**WHAT YOU ARE ASKED TO DO**
Copy out each line of the data that holds the string "incompressibility".

**LISTED RECORDS**
=== Section Start ===

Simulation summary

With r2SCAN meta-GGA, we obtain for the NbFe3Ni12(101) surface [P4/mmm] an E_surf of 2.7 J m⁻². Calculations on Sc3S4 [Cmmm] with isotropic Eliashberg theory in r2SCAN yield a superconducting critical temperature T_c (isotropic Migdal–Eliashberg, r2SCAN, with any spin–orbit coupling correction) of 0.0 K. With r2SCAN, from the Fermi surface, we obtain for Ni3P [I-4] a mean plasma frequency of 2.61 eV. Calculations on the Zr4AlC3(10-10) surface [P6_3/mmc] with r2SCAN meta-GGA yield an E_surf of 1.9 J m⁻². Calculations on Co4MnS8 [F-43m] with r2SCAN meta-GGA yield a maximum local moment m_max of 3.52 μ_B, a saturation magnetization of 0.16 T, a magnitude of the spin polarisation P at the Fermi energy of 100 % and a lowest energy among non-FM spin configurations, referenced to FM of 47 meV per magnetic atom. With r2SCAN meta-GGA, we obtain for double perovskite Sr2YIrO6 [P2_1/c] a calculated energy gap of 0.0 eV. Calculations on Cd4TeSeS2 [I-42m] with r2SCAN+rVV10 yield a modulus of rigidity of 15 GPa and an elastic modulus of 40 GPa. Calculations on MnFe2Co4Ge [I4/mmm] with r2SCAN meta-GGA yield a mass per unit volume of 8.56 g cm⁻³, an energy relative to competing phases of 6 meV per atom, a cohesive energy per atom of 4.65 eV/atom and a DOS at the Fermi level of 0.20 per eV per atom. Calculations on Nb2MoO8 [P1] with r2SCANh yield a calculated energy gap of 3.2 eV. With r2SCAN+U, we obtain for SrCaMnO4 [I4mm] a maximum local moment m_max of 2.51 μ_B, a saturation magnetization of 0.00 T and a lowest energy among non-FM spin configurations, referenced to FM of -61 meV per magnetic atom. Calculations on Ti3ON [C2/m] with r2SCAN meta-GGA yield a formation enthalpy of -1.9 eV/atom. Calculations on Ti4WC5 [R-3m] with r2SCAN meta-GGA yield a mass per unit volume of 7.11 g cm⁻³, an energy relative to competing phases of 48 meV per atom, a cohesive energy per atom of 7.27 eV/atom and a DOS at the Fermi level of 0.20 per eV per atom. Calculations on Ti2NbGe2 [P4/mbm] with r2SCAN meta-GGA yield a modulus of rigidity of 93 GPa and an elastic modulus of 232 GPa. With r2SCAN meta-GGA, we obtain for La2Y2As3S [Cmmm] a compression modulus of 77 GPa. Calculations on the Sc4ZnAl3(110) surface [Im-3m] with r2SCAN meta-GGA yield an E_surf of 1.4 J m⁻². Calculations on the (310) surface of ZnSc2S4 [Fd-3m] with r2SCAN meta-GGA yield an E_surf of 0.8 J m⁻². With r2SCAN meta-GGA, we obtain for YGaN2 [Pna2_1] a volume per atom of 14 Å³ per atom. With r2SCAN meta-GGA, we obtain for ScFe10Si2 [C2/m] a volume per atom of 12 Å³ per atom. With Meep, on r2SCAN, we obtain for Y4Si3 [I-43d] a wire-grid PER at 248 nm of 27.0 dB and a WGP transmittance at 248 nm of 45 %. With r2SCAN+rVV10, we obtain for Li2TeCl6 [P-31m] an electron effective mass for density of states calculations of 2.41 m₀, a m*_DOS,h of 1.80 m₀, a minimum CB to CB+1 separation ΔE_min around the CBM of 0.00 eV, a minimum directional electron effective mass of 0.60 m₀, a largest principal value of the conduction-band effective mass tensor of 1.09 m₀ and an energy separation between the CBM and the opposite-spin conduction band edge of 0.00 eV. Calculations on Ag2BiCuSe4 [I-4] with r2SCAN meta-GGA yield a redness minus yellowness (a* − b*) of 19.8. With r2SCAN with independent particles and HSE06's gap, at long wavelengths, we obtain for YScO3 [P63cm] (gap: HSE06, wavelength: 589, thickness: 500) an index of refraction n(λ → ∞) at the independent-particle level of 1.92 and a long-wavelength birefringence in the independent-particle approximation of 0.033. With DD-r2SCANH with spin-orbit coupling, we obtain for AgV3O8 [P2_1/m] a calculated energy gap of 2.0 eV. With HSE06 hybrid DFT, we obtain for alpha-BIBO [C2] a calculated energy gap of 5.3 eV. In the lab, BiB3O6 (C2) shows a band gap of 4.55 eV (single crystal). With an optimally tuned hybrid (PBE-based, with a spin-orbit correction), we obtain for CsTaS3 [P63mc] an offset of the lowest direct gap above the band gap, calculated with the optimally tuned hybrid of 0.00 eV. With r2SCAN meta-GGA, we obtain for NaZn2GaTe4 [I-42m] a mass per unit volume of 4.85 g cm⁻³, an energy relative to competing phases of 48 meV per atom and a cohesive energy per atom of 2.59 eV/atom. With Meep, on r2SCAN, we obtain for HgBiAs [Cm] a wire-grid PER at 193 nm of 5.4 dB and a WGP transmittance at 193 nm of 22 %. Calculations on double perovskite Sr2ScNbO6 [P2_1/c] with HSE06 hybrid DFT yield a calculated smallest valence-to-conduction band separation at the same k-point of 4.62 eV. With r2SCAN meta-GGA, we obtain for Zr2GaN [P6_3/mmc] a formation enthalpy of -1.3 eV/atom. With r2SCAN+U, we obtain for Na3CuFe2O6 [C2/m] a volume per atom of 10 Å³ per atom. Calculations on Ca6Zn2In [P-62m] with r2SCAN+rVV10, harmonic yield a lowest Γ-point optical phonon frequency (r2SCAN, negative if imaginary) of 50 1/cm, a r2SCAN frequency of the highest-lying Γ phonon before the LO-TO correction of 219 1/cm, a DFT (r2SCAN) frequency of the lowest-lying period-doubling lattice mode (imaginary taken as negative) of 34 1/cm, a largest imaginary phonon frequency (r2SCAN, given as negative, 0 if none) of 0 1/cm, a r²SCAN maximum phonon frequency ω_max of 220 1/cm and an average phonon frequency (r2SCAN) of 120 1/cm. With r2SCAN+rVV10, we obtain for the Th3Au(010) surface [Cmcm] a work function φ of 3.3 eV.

=== Section End ===
=== Section Start ===

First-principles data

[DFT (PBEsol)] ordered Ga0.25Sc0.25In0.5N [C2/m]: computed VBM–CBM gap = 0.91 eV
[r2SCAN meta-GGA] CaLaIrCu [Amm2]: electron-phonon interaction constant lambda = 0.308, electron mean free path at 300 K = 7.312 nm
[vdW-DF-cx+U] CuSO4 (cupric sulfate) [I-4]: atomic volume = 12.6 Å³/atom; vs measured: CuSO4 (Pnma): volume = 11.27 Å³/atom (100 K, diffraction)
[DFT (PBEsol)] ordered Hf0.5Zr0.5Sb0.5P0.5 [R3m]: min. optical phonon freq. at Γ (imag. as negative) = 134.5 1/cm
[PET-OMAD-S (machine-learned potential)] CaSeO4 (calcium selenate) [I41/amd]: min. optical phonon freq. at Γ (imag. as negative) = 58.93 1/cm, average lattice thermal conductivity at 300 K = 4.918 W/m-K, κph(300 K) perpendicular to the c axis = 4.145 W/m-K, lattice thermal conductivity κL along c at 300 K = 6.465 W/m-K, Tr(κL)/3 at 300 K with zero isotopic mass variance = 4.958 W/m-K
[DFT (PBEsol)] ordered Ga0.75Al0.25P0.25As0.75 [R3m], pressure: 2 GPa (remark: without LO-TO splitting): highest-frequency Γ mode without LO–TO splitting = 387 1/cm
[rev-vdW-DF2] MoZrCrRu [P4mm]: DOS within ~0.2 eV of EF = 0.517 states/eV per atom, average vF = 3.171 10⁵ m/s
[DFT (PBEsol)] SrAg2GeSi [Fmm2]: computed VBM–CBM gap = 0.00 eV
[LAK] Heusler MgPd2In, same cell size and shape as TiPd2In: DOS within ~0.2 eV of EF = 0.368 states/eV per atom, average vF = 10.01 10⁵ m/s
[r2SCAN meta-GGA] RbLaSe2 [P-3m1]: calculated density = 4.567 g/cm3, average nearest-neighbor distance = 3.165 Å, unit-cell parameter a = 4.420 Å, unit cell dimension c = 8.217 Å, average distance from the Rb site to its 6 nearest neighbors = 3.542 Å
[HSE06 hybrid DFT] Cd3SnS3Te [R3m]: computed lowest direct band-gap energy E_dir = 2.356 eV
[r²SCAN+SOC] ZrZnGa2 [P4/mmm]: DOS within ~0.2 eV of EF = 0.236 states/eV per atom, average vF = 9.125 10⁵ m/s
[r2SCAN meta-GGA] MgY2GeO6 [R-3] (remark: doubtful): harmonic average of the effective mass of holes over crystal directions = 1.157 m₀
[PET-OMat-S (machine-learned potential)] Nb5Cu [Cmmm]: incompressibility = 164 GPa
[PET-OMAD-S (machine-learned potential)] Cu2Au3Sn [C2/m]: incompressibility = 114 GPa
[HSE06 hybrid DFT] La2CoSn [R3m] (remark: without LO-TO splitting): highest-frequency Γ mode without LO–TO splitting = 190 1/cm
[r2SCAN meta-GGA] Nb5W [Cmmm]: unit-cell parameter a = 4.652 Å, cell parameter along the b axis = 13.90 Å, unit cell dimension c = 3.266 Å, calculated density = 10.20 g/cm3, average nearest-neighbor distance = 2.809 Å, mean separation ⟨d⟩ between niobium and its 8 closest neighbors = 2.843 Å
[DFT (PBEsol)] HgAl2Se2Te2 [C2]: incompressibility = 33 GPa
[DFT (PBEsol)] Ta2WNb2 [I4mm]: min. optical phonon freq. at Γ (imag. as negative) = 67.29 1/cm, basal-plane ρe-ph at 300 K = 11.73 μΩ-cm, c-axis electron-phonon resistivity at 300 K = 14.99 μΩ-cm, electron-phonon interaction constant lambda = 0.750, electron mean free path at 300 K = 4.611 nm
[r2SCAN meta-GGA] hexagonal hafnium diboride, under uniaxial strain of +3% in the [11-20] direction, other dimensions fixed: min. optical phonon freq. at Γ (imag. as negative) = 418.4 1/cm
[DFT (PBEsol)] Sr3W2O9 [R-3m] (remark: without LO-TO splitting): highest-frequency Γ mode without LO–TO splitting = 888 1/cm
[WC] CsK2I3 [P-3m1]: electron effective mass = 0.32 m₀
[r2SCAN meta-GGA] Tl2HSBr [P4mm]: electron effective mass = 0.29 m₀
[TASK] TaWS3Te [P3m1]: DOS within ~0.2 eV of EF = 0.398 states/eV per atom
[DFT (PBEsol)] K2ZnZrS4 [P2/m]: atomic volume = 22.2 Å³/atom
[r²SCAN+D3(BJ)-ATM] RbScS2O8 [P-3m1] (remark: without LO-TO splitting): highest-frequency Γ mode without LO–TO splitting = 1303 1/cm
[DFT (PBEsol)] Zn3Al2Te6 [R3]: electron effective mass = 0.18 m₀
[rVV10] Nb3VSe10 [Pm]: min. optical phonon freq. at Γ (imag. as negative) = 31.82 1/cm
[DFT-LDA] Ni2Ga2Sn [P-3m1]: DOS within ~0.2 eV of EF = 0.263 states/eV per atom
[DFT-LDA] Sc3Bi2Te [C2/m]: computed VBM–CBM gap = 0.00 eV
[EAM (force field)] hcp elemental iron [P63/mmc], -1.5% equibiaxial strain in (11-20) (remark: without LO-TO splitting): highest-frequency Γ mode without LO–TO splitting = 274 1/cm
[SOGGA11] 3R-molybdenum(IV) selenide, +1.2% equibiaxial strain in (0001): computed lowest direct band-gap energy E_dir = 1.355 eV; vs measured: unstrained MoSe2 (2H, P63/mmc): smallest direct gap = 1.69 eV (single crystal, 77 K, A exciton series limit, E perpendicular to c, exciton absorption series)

=== Section End ===

**FINISHED EXERCISE**
[PET-OMat-S (machine-learned potential)] Nb5Cu [Cmmm]: incompressibility = 164 GPa
[PET-OMAD-S (machine-learned potential)] Cu2Au3Sn [C2/m]: incompressibility = 114 GPa
[DFT (PBEsol)] HgAl2Se2Te2 [C2]: incompressibility = 33 GPa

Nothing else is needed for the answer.